Description
Oil on board
Dimensions
26cm x 35cm (10.25in x 13.75in)
Footnote
Note:
Hugh MacDiarmid, the famous poet and driving force behind the 'Scottish Renaissance' movement of the early 20th century named William McCance "the most advanced Scottish artist of his day." Despite the calls of figures like MacDiarmid and J. D. Fergusson (perhaps the only Scottish artist to have been both present at, and instrumental in, the birth of Modernism in Paris), there were only a handful of Scottish artists who embraced the same politically progressive and modern artistic outlook. William Johnstone and William McCance were the most significant amongst them.
The Cambuslang-born and Glasgow School of Art trained McCance was vocal in his support of 'Scottish Renaissance' ideologies, emoting in one of their magazines 'The Modern Scot': "When the Scot can purge himself of the illusion that Art is reserved for the sentimentalist and realise that he, the Scot, has a natural gift for construction, combined with a racial aptitude for metaphysical thought and deep emotional nature, then out of this combination can arise an art which will be pregnant with Idea, and have a seed of greatness".
McCance possessed all of the foundation stones of artistic greatness: passion, intellect and a receptive, critical mind. Yet, despite being a proud Scot and his professed allegiance to the Scottish artistic cause at this time, the melting pot in which his modernist style developed was in fact the West London art scene. Making a living there as a teacher and an art critic for the Spectator, McCance moved in the same circles as artists like Eric Kennington, William Robertson (who rented a flat from McCance in Earl's Court) and Leon Underwood. He would have known and been well aware of the work of the Vorticists, including the group's leader Percy Wyndham Lewis. Like them, he adopted elements of Cubism, including the use of pure colour as a formal device, and Futurism, including the somewhat sinister references to the 'mechanisation' of the human-form.

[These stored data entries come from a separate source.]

Relaxed surfaces of Sc3As2Te (I4/mmm)

Miller indices refer to the conventional cell with roughly a = 4.0 Å, c = 16.7 Å. A slab's termination, or an adsorbate's site, needn't be the most stable one. Unless it was free, the lattice is the bulk crystal's, which may come from another functional.

A (001) slab (4 As, 6 Sc and 2 Te atoms), relaxed in r2SCAN with the first 4 atoms held:
12
Lattice="3.9792 0 0 0 3.9792 0 0 0 28.9182" pbc="T T F"
Te 0 0 13.08
Sc 1.99 1.99 13.08
As 1.99 1.99 15.838
Sc 0 0 16.042
As 0 0 7.416
Sc 1.99 1.99 7.665
Sc 0 0 10.102
As 1.99 1.99 10.314
Sc 1.99 1.99 18.56
As 0 0 18.658
Sc 0 0 21.197
Te 1.99 1.99 21.811

A (110) slab (10 As, 15 Sc and 5 Te atoms), relaxed in r2SCAN:
30
Lattice="5.6275 0 0 -2.8137 8.3884 0 0 0 26.1549" pbc="T T F"
Te 2.814 0 7.028
Sc 0 0 7.487
As 0 2.778 7.479
As 2.814 5.61 7.479
Sc 2.814 2.967 7.719
Sc 0 5.422 7.719
Sc 2.814 0 10.104
Te 0 0 10.251
As 2.814 2.75 10.331
Sc 0 2.941 10.317
Sc 2.814 5.447 10.317
As 0 5.638 10.331
Sc 0 0 13.077
Te 2.814 0 13.077
As 0 2.759 13.077
Sc 2.814 2.945 13.077
Sc 0 5.443 13.077
As 2.814 5.629 13.077
As 2.814 2.75 15.824
Sc 0 2.941 15.838
Sc 2.814 5.447 15.838
As 0 5.638 15.824
Te 0 0 15.904
Sc 2.814 0 16.051
Sc 2.814 2.967 18.436
Sc 0 5.422 18.436
Sc 0 0 18.668
As 0 2.778 18.676
As 2.814 5.61 18.676
Te 2.814 0 19.127

Relaxed structures: GdOH

Biaxial strain was applied to GdOH in the (0001) plane. Positive strain is tensile. Indices refer to the conventional cell of the ordered crystal (R-3m). On the cubic axes of the simpler crystal in which H and O aren't told apart, (0001) is of the type {111}. The atoms and the rest of the lattice relaxed, so that the only stress is the imposed one.

GdOH (R-3m), -1.5% biaxial strain in the (0001) plane, spin-polarized, relaxed in PBEsol (VASP):
{"group": "R-3m", "cell": {"a": 3.739, "c": 18.893}, "sites": [["Gd", "6c", 0, 0, 0.2445], ["H", "6c", 0, 0, 0.3679], ["O", "6c", 0, 0, 0.1196]]}

GdOH (R-3m), -1.5% biaxial strain in the (0001) plane, spin-polarized, relaxed in r2SCAN (VASP):
{"group": "R-3m", "cell": {"a": 3.768, "c": 19.067}, "sites": [["Gd", "6c", 0, 0, 0.2444], ["H", "6c", 0, 0, 0.3679], ["O", "6c", 0, 0, 0.1198]]}

GdOH (R-3m), +1.5% biaxial strain in the (0001) plane, spin-polarized, relaxed in PBEsol (VASP):
{"group": "R-3m", "cell": {"a": 3.852, "c": 18.49}, "sites": [["Gd", "6c", 0, 0, 0.2437], ["H", "6c", 0, 0, 0.37], ["O", "6c", 0, 0, 0.1186]]}

GdOH (R-3m), +1.5% biaxial strain in the (0001) plane, spin-polarized, relaxed in r2SCAN (VASP):
{"group": "R-3m", "cell": {"a": 3.882, "c": 18.663}, "sites": [["Gd", "6c", 0, 0, 0.2436], ["H", "6c", 0, 0, 0.3697], ["O", "6c", 0, 0, 0.1189]]}

GdOH (R-3m), +3% biaxial strain in the (0001) plane, spin-polarized, relaxed in PBEsol (VASP):
{"group": "R-3m", "cell": {"a": 3.909, "c": 18.301}, "sites": [["Gd", "6c", 0, 0, 0.2434], ["H", "6c", 0, 0, 0.371], ["O", "6c", 0, 0, 0.1182]]}

GdOH (R-3m), +3% biaxial strain in the (0001) plane, spin-polarized, relaxed in r2SCAN (VASP):
{"group": "R-3m", "cell": {"a": 3.94, "c": 18.478}, "sites": [["Gd", "6c", 0, 0, 0.2433], ["H", "6c", 0, 0, 0.3707], ["O", "6c", 0, 0, 0.1185]]}

GdOH (R-3m), +3% biaxial strain in the (0001) plane, other dimensions held, spin-polarized, relaxed in PBEsol (VASP):
{"group": "R-3m", "cell": {"a": 3.909, "c": 18.684}, "sites": [["Gd", "6c", 0, 0, 0.2427], ["H", "6c", 0, 0, 0.3704], ["O", "6c", 0, 0, 0.1192]]}

GdOH (R-3m), +3% biaxial strain in the (0001) plane, other dimensions held, spin-polarized, relaxed in r2SCAN (VASP):
{"group": "R-3m", "cell": {"a": 3.94, "c": 18.856}, "sites": [["Gd", "6c", 0, 0, 0.2426], ["H", "6c", 0, 0, 0.3702], ["O", "6c", 0, 0, 0.1195]]}

Relaxed crystal structures

Th3UC4 (Cmmm), relaxed in r2SCAN:
{"group": "Cmmm", "cell": {"a": 7.448, "b": 10.53, "c": 3.725}, "sites": [["Th", "2a", 0, 0, 0], ["Th", "4f", 0.25, 0.25, 0.5], ["U", "2b", 0.5, 0, 0], ["C", "4h", 0.271, 0, 0.5], ["C", "4i", 0, 0.2631, 0]]}

Th3UC4 (Cmmm), relaxed in PBEsol:
{"group": "Cmmm", "cell": {"a": 7.325, "b": 10.339, "c": 3.661}, "sites": [["Th", "2a", 0, 0, 0], ["Th", "4f", 0.25, 0.25, 0.5], ["U", "2b", 0.5, 0, 0], ["C", "4h", 0.2809, 0, 0.5], ["C", "4i", 0, 0.2693, 0]]}

UHf3C4 (Cmmm), relaxed in r2SCAN:
{"group": "Cmmm", "cell": {"a": 6.728, "b": 9.438, "c": 3.333}, "sites": [["Hf", "2a", 0, 0, 0], ["Hf", "4f", 0.25, 0.25, 0.5], ["U", "2b", 0.5, 0, 0], ["C", "4h", 0.2446, 0, 0.5], ["C", "4i", 0, 0.2524, 0]]}

UHf3C4 (Pm-3m), relaxed in r2SCAN:
{"group": "Pm-3m", "cell": {"a": 4.732}, "sites": [["Hf", "3c", 0, 0.5, 0.5], ["U", "1a", 0, 0, 0], ["C", "1b", 0.5, 0.5, 0.5], ["C", "3d", 0.5, 0, 0]]}

UHf3C4 (Pmmm), relaxed in r2SCAN:
{"group": "Pmmm", "cell": {"a": 6.766, "b": 4.698, "c": 3.334}, "sites": [["U", "1a", 0, 0, 0], ["Hf", "1b", 0.5, 0, 0], ["Hf", "2l", 0.2632, 0.5, 0.5], ["C", "2j", 0.254, 0, 0.5], ["C", "1e", 0, 0.5, 0], ["C", "1f", 0.5, 0.5, 0]]}

HfZr3C4 (Pm-3m), relaxed in PBEsol:
{"group": "Pm-3m", "cell": {"a": 4.654}, "sites": [["Zr", "3c", 0, 0.5, 0.5], ["Hf", "1a", 0, 0, 0], ["C", "1b", 0.5, 0.5, 0.5], ["C", "3d", 0.5, 0, 0]]}

YTa3C4 (R-3m), relaxed in PBEsol:
{"group": "R-3m", "cell": {"a": 3.2, "c": 32.042}, "sites": [["Y", "3a", 0, 0, 0], ["Ta", "3b", 0, 0, 0.5], ["Ta", "6c", 0, 0, 0.2465], ["C", "6c", 0, 0, 0.1274], ["C", "6c", 0, 0, 0.3831]]}

UHf3C4 (R-3m), relaxed in r2SCAN:
{"group": "R-3m", "cell": {"a": 3.331, "c": 33.06}, "sites": [["U", "3a", 0, 0, 0], ["Hf", "3b", 0, 0, 0.5], ["Hf", "6c", 0, 0, 0.2457], ["C", "6c", 0, 0, 0.1261], ["C", "6c", 0, 0, 0.3781]]}

HfTi3C4 (R-3m), relaxed in PBEsol:
{"group": "R-3m", "cell": {"a": 3.1, "c": 30.242}, "sites": [["Hf", "3a", 0, 0, 0], ["Ti", "3b", 0, 0, 0.5], ["Ti", "6c", 0, 0, 0.2477], ["C", "6c", 0, 0, 0.1262], ["C", "6c", 0, 0, 0.3785]]}

ScTa3C4 (R-3m), relaxed in PBEsol:
{"group": "R-3m", "cell": {"a": 3.156, "c": 31.128}, "sites": [["Sc", "3a", 0, 0, 0], ["Ta", "3b", 0, 0, 0.5], ["Ta", "6c", 0, 0, 0.2494], ["C", "6c", 0, 0, 0.1257], ["C", "6c", 0, 0, 0.3782]]}

ThU3C4 (Cmmm), relaxed in r2SCAN:
{"group": "Cmmm", "cell": {"a": 7.144, "b": 10.2, "c": 3.6}, "sites": [["U", "2a", 0, 0, 0], ["U", "4f", 0.25, 0.25, 0.5], ["Th", "2b", 0.5, 0, 0], ["C", "4h", 0.2216, 0, 0.5], ["C", "4i", 0, 0.2373, 0]]}
Relaxed structures: TaMn2Al

Films of TaMn2Al with (110) faces were cut to different thicknesses. Each has the bulk's composition, and bare surfaces. The in-plane lattice was held at the bulk's, and all atoms relaxed.

The (110) surface of TaMn2Al (Fm-3m), 4.2 Å film, spin-polarized, relaxed in PBEsol (GPAW):
8
Lattice="4.1987 0 0 0 5.9378 0 0 0 15.0994" pbc="T T F"
Al 2.099 0 6.312
Ta 2.099 2.969 6.448
Mn 0 1.382 6.676
Mn 0 4.556 6.676
Mn 2.099 1.587 8.424
Mn 2.099 4.351 8.424
Ta 0 0 8.652
Al 0 2.969 8.787

The (110) surface of TaMn2Al (Fm-3m), 6.3 Å film, spin-polarized, relaxed in PBEsol (GPAW):
12
Lattice="4.1987 0 0 0 5.9378 0 0 0 17.1988" pbc="T T F"
Al 2.099 0 6.42
Mn 0 1.482 6.541
Ta 2.099 2.969 6.529
Mn 0 4.456 6.541
Ta 0 0 8.599
Mn 2.099 1.516 8.599
Al 0 2.969 8.599
Mn 2.099 4.422 8.599
Mn 0 1.482 10.658
Ta 2.099 2.969 10.669
Mn 0 4.456 10.658
Al 2.099 0 10.779

The (110) surface of TaMn2Al (Fm-3m), 8.4 Å film, spin-polarized, relaxed in PBEsol (GPAW):
16
Lattice="4.1987 0 0 0 5.9378 0 0 0 19.2981" pbc="T T F"
Al 2.099 0 6.423
Ta 2.099 2.969 6.534
Mn 0 1.497 6.561
Mn 0 4.441 6.561
Ta 0 0 8.609
Mn 2.099 1.504 8.555
Mn 2.099 4.434 8.555
Al 0 2.969 8.65
Al 2.099 0 10.648
Mn 0 1.465 10.743
Ta 2.099 2.969 10.689
Mn 0 4.473 10.743
Mn 2.099 1.472 12.738
Mn 2.099 4.466 12.738
Ta 0 0 12.764
Al 0 2.969 12.876

Relaxed structures: HfZrO4

In HfZrO4, every O atom was replaced by S or Se. Each began in the structure of HfZrO4, and the atoms and the lattice relaxed within its symmetry.

HfZrS4 (P21/m), relaxed in PBEsol (VASP):
{"group": "P2_1/m", "cell": {"a": 6.499, "b": 3.753, "c": 10.052, "beta": 108.04}, "sites": [["Hf", "2e", 0.2742, 0.25, 0.8202], ["S", "2e", 0.0618, 0.75, 0.3867], ["S", "2e", 0.0677, 0.75, 0.888], ["S", "2e", 0.4284, 0.25, 0.6115], ["S", "2e", 0.4307, 0.25, 0.1101], ["Zr", "2e", 0.2725, 0.25, 0.3192]]}

HfZrSe4 (P21/m), relaxed in PBEsol (VASP):
{"group": "P2_1/m", "cell": {"a": 7.445, "b": 5.3, "c": 8.077, "beta": 90.16}, "sites": [["Hf", "2e", 0.1255, 0.25, 0.1532], ["Se", "2e", 0.1209, 0.75, 0.6319], ["Se", "2e", 0.1233, 0.75, 0.102], ["Se", "2e", 0.3725, 0.25, 0.8999], ["Se", "2e", 0.3729, 0.25, 0.3681], ["Zr", "2e", 0.3747, 0.75, 0.8417]]}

The landscapes shown here are early examples of McCance's boundary-pushing work; Movement in a Landscape dates to 1923, produced a year after the first recorded example of his artworks in this manner. His landscapes have been described as "aggressive" and here there is certainly something somewhat violent to the juxtaposition of vivid colours, as well as a sharp, edgy angularity to the shapes which make up his compositional structure.
As a Modernist, McCance is undoubtedly an important name in the story of Scottish, and for that matter, British art. Why this sharply intelligent, highly progressive artist's name is not of greater renown is answerable by the fact that his interests were perhaps too wide-ranging: criticism, typography, sculpture, economics and design all numbered amongst his skills and occupations. Polymathic in ability, McCance was subsequently unfocused on his artistic output, and was also reticent about exhibiting his work. The National Galleries of Scotland have rightly been making efforts to rectify this in recent decades, keen to raise awareness of the unique and important position of McCance in early 20th century art and art theory.